EXERCISE GOAL> The answer must be a single number: how many lines of the records below contain "Poisson".
**** DATA TO EXAMINE
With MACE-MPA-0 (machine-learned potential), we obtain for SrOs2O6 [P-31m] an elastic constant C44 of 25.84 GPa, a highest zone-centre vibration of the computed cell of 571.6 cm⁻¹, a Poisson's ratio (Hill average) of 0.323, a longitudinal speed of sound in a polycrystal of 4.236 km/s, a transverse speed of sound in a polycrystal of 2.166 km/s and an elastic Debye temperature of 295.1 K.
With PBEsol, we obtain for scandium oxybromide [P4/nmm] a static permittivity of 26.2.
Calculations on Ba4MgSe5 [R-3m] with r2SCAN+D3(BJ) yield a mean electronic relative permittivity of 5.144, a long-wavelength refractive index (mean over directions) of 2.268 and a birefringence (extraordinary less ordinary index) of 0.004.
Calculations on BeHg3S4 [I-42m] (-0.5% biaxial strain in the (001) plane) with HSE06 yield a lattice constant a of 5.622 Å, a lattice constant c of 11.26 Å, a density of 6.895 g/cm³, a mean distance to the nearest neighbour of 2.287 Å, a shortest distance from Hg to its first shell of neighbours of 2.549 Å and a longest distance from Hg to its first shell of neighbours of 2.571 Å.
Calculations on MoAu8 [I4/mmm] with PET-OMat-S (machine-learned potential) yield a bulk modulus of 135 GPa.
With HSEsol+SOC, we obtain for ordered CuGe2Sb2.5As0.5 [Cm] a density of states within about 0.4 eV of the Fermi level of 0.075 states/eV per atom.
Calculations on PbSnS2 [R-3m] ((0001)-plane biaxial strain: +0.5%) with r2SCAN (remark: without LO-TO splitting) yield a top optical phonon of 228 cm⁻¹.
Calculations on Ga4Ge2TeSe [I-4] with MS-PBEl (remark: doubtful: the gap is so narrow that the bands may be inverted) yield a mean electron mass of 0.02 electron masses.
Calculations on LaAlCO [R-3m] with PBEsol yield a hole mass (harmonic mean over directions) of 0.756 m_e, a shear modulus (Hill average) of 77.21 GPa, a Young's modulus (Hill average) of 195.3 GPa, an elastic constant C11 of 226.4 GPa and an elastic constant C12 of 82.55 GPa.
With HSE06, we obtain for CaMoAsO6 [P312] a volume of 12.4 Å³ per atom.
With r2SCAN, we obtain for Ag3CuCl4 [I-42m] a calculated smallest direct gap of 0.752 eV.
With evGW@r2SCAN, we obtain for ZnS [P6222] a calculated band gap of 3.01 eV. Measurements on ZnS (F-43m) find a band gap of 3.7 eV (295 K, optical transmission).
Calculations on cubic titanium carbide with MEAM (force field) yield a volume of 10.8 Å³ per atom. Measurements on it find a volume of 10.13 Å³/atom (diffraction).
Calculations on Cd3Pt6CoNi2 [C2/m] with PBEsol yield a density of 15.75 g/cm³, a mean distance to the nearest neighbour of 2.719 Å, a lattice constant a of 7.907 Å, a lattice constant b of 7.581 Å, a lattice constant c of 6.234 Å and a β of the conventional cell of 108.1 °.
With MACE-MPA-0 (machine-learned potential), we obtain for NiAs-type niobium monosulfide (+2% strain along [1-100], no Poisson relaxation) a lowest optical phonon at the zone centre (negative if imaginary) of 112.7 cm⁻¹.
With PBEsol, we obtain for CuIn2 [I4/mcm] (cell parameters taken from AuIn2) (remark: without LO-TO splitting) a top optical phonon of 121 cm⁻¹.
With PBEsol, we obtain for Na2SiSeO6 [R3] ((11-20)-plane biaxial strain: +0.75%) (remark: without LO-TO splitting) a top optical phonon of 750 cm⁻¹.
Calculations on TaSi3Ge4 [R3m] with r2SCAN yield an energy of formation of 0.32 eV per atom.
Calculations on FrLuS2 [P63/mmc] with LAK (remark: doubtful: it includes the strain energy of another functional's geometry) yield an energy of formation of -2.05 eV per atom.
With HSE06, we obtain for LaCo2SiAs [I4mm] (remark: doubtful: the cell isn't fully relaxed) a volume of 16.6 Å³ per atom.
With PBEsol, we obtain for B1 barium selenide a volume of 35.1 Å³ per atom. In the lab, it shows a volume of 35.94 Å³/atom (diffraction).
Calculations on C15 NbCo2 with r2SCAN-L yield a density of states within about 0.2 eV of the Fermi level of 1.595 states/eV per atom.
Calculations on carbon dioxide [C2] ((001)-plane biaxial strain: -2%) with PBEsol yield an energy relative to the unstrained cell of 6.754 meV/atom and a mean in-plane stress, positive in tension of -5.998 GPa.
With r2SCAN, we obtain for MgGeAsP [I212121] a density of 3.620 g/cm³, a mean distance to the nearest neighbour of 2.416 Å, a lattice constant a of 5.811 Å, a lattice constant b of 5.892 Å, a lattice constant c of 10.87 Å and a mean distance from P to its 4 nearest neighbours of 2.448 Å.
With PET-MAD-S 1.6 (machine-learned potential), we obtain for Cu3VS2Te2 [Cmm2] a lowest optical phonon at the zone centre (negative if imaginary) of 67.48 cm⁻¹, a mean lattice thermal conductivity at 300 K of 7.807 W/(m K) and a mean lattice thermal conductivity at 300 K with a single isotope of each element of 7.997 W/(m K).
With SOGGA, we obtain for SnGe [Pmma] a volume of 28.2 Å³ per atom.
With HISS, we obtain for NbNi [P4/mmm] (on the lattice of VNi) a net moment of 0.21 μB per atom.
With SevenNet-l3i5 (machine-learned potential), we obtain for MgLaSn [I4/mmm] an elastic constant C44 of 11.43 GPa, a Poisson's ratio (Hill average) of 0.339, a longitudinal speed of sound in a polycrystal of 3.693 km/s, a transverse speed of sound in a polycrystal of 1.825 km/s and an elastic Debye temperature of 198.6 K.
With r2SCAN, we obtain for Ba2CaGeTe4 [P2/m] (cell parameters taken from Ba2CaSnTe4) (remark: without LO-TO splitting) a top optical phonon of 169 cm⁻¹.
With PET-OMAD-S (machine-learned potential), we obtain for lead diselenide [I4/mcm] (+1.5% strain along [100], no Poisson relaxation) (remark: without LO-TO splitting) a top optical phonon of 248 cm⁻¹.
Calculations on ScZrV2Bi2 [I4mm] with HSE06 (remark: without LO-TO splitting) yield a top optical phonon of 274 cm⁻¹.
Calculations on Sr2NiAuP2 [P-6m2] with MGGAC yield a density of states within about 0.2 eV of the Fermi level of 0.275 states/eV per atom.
********
EXERCISE RESULT> 4